Women can’t have it all. Women can have it all. So which is it? Well, it depends on what all means to you. Over the past few months I’ve often felt pressure to have it all. But I’ve realized that it’s okay to level set my expectations and have it all in a few key areas of my life.
I recently attended my annual kick-off of MOPS (Mothers of Preschoolers) and the meeting focused around prioritizing and rating your life priorities (relationships with spouse/friends, work, kids, maintaining the home, exercise/healthy habits, personal finances, volunteerism, faith/religion, etc.) The meeting discussed creating your current life priorities, ranking yourself on a scale of 1-10 on each of those priorities, and reviewing your assessments to see if you need to make any adjustments. In the meeting, we also talked about not striving for a false sense of perfection or setting yourself up for potential failure by thinking you have to be a 10 at everything, all the time. We talked about how being a 5 or 6 at certain things, at certain times in your life, is perfectly fine. It got me thinking that maybe I just need to reassess my rating parameters. For example, I’m a mom to two boys ages 4 and 2 and I was beating myself up over not being that Pinterest mom who can keep a Michaels Stores in business with never-ending craft projects (shout out to JDA customer Michaels!) Rather than beating myself up, I realized I might need to reshape my expectations. The life priority for me wasn’t the Pinterest-worthy mom craft, but quality time spent with my kids. So, after this re-shift in focus, I find myself planning fun afternoons of bike riding or swimming, rather than try to be someone I’m not and beat myself up over false expectations.
Another life priority that I determined needed some more focus was my home organizational skills (self-ranked 4, if I’m being generous.) Lucky for me, I was able to ask for help and outsource some of my kid/toy organization to my mother-in-law. But I quickly realized I needed a new, more permanent solution for my overall organization strategy at home. At my MOPS meeting, we talked about a home organizational system called the Family Command Center. A place for all of that “stuff” that is constantly coming in and out of your home like keys, sunglasses, bills, papers to sign for school, etc. You know… all that stuff that is usually piled up in a corner of your kitchen? IKEA (shout out to another JDA customer!) to the rescue and my Family Command Center is shaping up quite nicely with shelves for those random things like keys, basket and hook for each of my boy’s school bag and stuff, corkboard for important notes/reminders, and a family whiteboard for family meal planning.

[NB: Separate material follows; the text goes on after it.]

WC gives Ga$_{2}$PSb (P3m1) (at 3 GPa) an electronic DOS in a window of about ±0.2 eV centered on the Fermi energy of 0.055 states/eV per atom.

So, what are your life priorities and how would you rank yourself on a scale from 1 to 10? Are there some areas you may need to re-evaluate or re-think? What are some of your tips for staying organized at home?
My favorite part of the recent book suggested by our CEO Girish Rishi, Measure What Matters, is the part about owning up to any shortfalls but also taking a moment to savor your OKR (Objectives and Key Results) progress. The very nature of OKRs are that they aren’t frozen, rather constantly adapting and innovating. My life priorities are a work in progress. I’m constantly working on bettering myself and reminding myself that I don’t need to have it all. I just need to have all of my life prioritized. And apparently, organized.